**** Text section ****

But in the end it was quite fun, especially seeing the faces on every student, who had all been to Huis ten Bosch, when I started the presentation saying we really don't wear traditional clothing and wooden shoes all day, nor is the Netherlands full of windmills. After my presentation, I was treated(?) to a moonwalk by one student, and a monomane of a crab and Kojima Yoshio. Yes, it was strange. Then we finished with a game called Fruits Basket, which was err... interesting. After our classes had ended (being addresses as sensei constantly was very strange and discomforting though), the students apparently had a class where they write their thoughts about the presentations, which we'll receive later.

Then we got a tour through the school, which was quite nice. Music class looked interesting, with koto classes being offered (while looking impressive though, the teacher mentioned repeatedly they're just leased). Lots of interesting stuff was hanging around the school and classes like cooking were quite surprising. The funny thing was that my image of a Japanese junior high school was solely derived from popular media like manga and anime, and it really all turned out to be true. The school chime tune? Check. Strange class rooms with retractable windows looking out at the corridor? Check. All the teachers working in one room with chaotic desks? Check. The nursery room where there always is a person with a fever or something? Check. It was sorta surreal, seeing all those images confirmed.

****

Work to be completed: According to the account of the school visit above, what game was played to finish, after the moonwalk and the impressions?

**** Supplied data ****

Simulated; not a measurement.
{"formula": "Zr8CuAl2", "space_group": "P4/mmm", "property": "optical response and colour of a metal", "method": {"name": "r²SCAN", "program": "dft", "known_error": "In our tests on 21 metals, its reflectance near 633 nm missed the measured one by 4 percentage points in the median, but by 19 to 28 in copper, TiN and AuAl₂, and in an earlier test by 38 in VN."}, "notes": ["The spectrum is that of independent particles, without local fields or spin–orbit coupling. The free electrons' damping isn't calculated, but taken as 0.1 eV. The transitions between bands are smeared by 0.1 eV, and their lifetimes, which would smooth peaks and dips, are left out.", "A reflectance is a flat surface's at normal incidence, and the colour is that of its mirror reflection in daylight. They and ε are means over polarisations. The film is free-standing and has that mean ε, and the sunlight is AM1.5G. The sphere is far smaller than the wavelength, and a value for a range is a mean over photon energy. The dip is the lowest clear local minimum from 390 to 750 nm, and its place is only rough.", "The lowest plasmon is taken as the first energy at which ε₁ rises through zero with an ε₂ under 2, or under 5 if that zero is sharp. The strongest peak of energy loss can lie far higher. Over 8 eV ε₁ often grazes zero, so the plasmon can be many eV wide, and another zero could have counted. Its energy hasn't been tested against measurement."], "structure": {"cell": {"a": 4.357, "c": 12.21}, "sites": [["Zr", "2e", 0, 0.5, 0.5], ["Zr", "2g", 0, 0, 0.3192], ["Zr", "4i", 0, 0.5, 0.1411], ["Cu", "1c", 0.5, 0.5, 0], ["Al", "2h", 0.5, 0.5, 0.3158]], "relaxed_in": "r²SCAN", "starting_structure": "a calculated one from the Alexandria database"}, "values": {"unscreened_plasma_energy_of_free_electrons_eV": 2.74, "least_unscreened_plasma_energy_over_polarisations_eV": 2.24, "polarisation_of_plasmon_and_onset": "across c", "lowest_plasmon_eV": 15.25, "interband_onset_eV": null, "reflectance_percent": {"450 nm": 53, "550 nm": 59, "633 nm": 58, "650 nm": 58}, "permittivity_at_633_nm": {"ε1": -2.2, "ε2": 24}, "dip_in_reflectance": {"wavelength_nm": 420, "reflectance_percent": 51}, "interband_ε2": {"0.5 eV": 86, "0.75 eV": 62, "1 eV": 48, "1.25 eV": 41, "1.5 eV": 31, "2 eV": 23, "3 eV": 15, "5 eV": 6.9}, "plasmonic_quality_−ε1/ε2_at_633_nm": 0.09, "colour_CIELAB": {"L*": 81, "a*": -3, "b*": 4, "C*": 5}, "sunlight_absorbed_by_an_opaque_piece_percent": 38, "daylight_through_a_10_nm_film_percent": 19, "width_of_hyperbolic_range_eV": 0.0, "absorption_of_a_small_sphere_in_water_um2_per_um3": {"400 to 700 nm": 15, "700 to 1350 nm": 4.2}, "mean_interband_ε2_from_800_to_2500_nm": 51}, "ground_state": {"method": "r²SCAN", "program": "dft", "energy_above_hull_meV_per_atom": 93, "magnetic_order": "none"}, "notes_on_the_results": {"notes": ["The free electrons' plasma energy is 2.74 eV (3.0 across c and 2.2 along c). The plasmon is given for light polarised across c, where the crystal conducts best. That polarisation's ε₁ first rises through zero at 1.88 eV, but with an ε₂ of 22 that is too damped to count as a plasmon. The lowest zero that is sharp, or has little loss, is the plasmon at 15.25 eV.", "Up to 8 eV, the mean ε₂ of the transitions between bands has a local peak of 6.9 at 7.3 eV. For light polarised across c, the ε₂ of the transitions between bands is already over 1 at 0.3 eV, the lowest energy that is looked at, so no onset is given. A clear window, in which it stays under 1 just above the plasmon, is looked for only where the plasmon lies under 5 eV.", "At 633 nm, depending on the polarisation, it reflects 56% across c and 62% along c, a contrast of 6 points.", "The absorption of a small sphere of it in water has no strong, clear peak between 0.5 and 5 eV, but rises to 78 μm² per μm³ by 5 eV. The sphere's plasmon needs ε₁ near −3.5 and a small ε₂.", "From 0.3 eV, the lowest energy that is looked at, to 1.51 eV, ε₁ is negative for one polarisation and positive for another, and that is the widest of several such stretches. But to count as hyperbolic it has to be larger in size than ε₂ in both, and no such range is 0.05 eV wide. Within that stretch it comes nearest at 1.24 eV, where ε is −10 + 43i across c and 10 + 42i along c."]}, "run_times": {"this_property": ["r²SCAN single point with independent-particle optics (11 atoms, 256 k-points, 128-point k-mesh for the optics, 169 bands, k·p interpolation between the k-points): 3.0 min on 4 vCPUs (Intel Xeon)."]}}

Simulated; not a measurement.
{"formula": "Ba4SnTe5", "space_group": "I4", "property": "infrared spectrum", "method": {"name": "r²SCAN+rVV10, from the harmonic vibrations at Γ and the Born charges, with the response to a field in r²SCAN", "program": "dft", "known_error": "In our tests of r²SCAN on 200 measured infrared and Raman lines of 41 crystals, half of the frequencies were within 1.6% and nine in ten within 7%, soft ones worst, but no intensity was compared with a measurement."}, "notes": ["By symmetry, the optical modes are 6B, seen in Raman spectra alone; and 7A + 7E, seen in both Raman and infrared spectra.", "Only a few kinds of bond are examined in naming a mode's motion, so it may also stretch others.", "The lines are at their harmonic, transverse frequencies. Stability away from Γ wasn't calculated. Intensities are areas, averaged over directions and for a mole of the formula as it's written. A relative one has the largest as 100, and is null where symmetry forbids the line. Brackets give the direction of the field that is absorbed. Only the main shares of the kinetic energy are given.", "The values leave out spin–orbit coupling.", "The remaining notes are on the crystal's structure and ground state.", "The gap in r²SCAN+rVV10 is typically 20 to 30% too narrow, by our tests.", "With spin–orbit coupling a gap in r²SCAN+rVV10 is usually too narrow, so it needn't be nearer the real one than the gap without."], "structure": {"cell": {"a": 10.909, "c": 6.965}, "sites": [["Ba", "8c", 0.098, 0.2999, 0], ["Sn", "2a", 0, 0, 0.471], ["Te", "2a", 0, 0, 0.0463], ["Te", "8c", 0.0964, 0.2888, 0.4989]], "relaxed_in": "r²SCAN+rVV10", "starting_structure": "a calculated one from the Alexandria database"}, "values": {"infrared_active_lines": 14, "strongest_line_cm-1": 42, "its_intensity_km_per_mol": 395, "total_intensity_km_per_mol": 1708, "highest_polar_longitudinal_frequency_cm-1": 145, "lines": [{"frequency_cm-1": 42, "symmetry": "E (⊥ c)", "relative_intensity": 100, "raman_active": true, "kinetic_energy": "Sn 61%, Te 27%", "motion": "stretches Sn–Te antisymmetrically"}, {"frequency_cm-1": 44, "symmetry": "A (∥ c)", "relative_intensity": 4, "raman_active": true, "kinetic_energy": "Te 56%, Sn 30%", "motion": "bends SnTe₅ groups"}, {"frequency_cm-1": 48, "symmetry": "B", "relative_intensity": null, "raman_active": true, "kinetic_energy": "Ba 51%, Te 49%"}, {"frequency_cm-1": 49, "symmetry": "E (⊥ c)", "relative_intensity": 8, "raman_active": true, "kinetic_energy": "Te 50%, Ba 48%"}, {"frequency_cm-1": 65, "symmetry": "A (∥ c)", "relative_intensity": 0, "raman_active": true, "kinetic_energy": "Ba 64%, Te 35%"}, {"frequency_cm-1": 66, "symmetry": "B", "relative_intensity": null, "raman_active": true, "kinetic_energy": "Te 52%, Ba 48%"}, {"frequency_cm-1": 68, "symmetry": "E (⊥ c)", "relative_intensity": 34, "raman_active": true, "kinetic_energy": "Te 61%, Ba 24%", "motion": "bends SnTe₅ groups"}, {"frequency_cm-1": 74, "symmetry": "B", "relative_intensity": null, "raman_active": true, "kinetic_energy": "Te 66%, Ba 34%", "motion": "stretches Sn–Te antisymmetrically"}, {"frequency_cm-1": 76, "symmetry": "A (∥ c)", "relative_intensity": 2, "raman_active": true, "kinetic_energy": "Te 75%, Ba 24%"}, {"frequency_cm-1": 79, "symmetry": "E (⊥ c)", "relative_intensity": 22, "raman_active": true, "kinetic_energy": "Ba 50%, Te 40%"}, {"frequency_cm-1": 91, "symmetry": "A (∥ c)", "relative_intensity": 0, "raman_active": true, "kinetic_energy": "Te 51%, Ba 48%"}, {"frequency_cm-1": 96, "symmetry": "B", "relative_intensity": null, "raman_active": true, "kinetic_energy": "Ba 81%, Te 19%"}, {"frequency_cm-1": 102, "symmetry": "E (⊥ c)", "relative_intensity": 60, "raman_active": true, "kinetic_energy": "Te 67%, Ba 32%"}, {"frequency_cm-1": 105, "symmetry": "A (∥ c)", "relative_intensity": 64, "raman_active": true, "kinetic_energy": "Te 56%, Ba 43%"}, {"frequency_cm-1": 108, "symmetry": "E (⊥ c)", "relative_intensity": 15, "raman_active": true, "kinetic_energy": "Te 51%, Ba 49%"}, {"frequency_cm-1": 108, "symmetry": "A (∥ c)", "relative_intensity": 17, "raman_active": true, "kinetic_energy": "Ba 56%, Te 39%"}, {"frequency_cm-1": 108, "symmetry": "B", "relative_intensity": null, "raman_active": true, "kinetic_energy": "Te 62%, Ba 38%", "motion": "bends SnTe₅ groups"}, {"frequency_cm-1": 109, "symmetry": "B", "relative_intensity": null, "raman_active": true, "kinetic_energy": "Te 52%, Ba 48%"}, {"frequency_cm-1": 114, "symmetry": "E (⊥ c)", "relative_intensity": 73, "raman_active": true, "kinetic_energy": "Te 55%, Ba 43%"}, {"frequency_cm-1": 119, "symmetry": "A (∥ c)", "relative_intensity": 34, "raman_active": true, "kinetic_energy": "Sn 53%, Te 38%", "motion": "stretches Sn–Te"}]}, "ground_state": {"method": "r²SCAN+rVV10", "program": "dft", "energy_above_hull_meV_per_atom": 34, "magnetic_order": "none"}, "notes_on_the_results": {"notes": ["The Born charges, as means over directions and each element's atoms, are 2.52 for Ba, 3.41 for Sn and −2.70 for Te. A line's dipole needn't follow from the mean Born charges, since their principal values run from 2.44 to 3.90 for Sn and from −3.40 to −2.16 for Te."]}, "run_times": {"this_property": ["r²SCAN+rVV10 finite-difference Γ-point phonons with their ground state (10 atoms, 45 k-points): 3.8 min on 16 vCPUs (Intel Xeon).", "r²SCAN DFPT permittivity and Born charges with their ground state (10 atoms, 45 k-points, 6×6×6 k-mesh for the density and further k-points of its own for the field's response): 66 s on 16 vCPUs (AMD EPYC).", "Together these used 78 vCPU-minutes."]}}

****

Answer space: A game called Fruits Basket.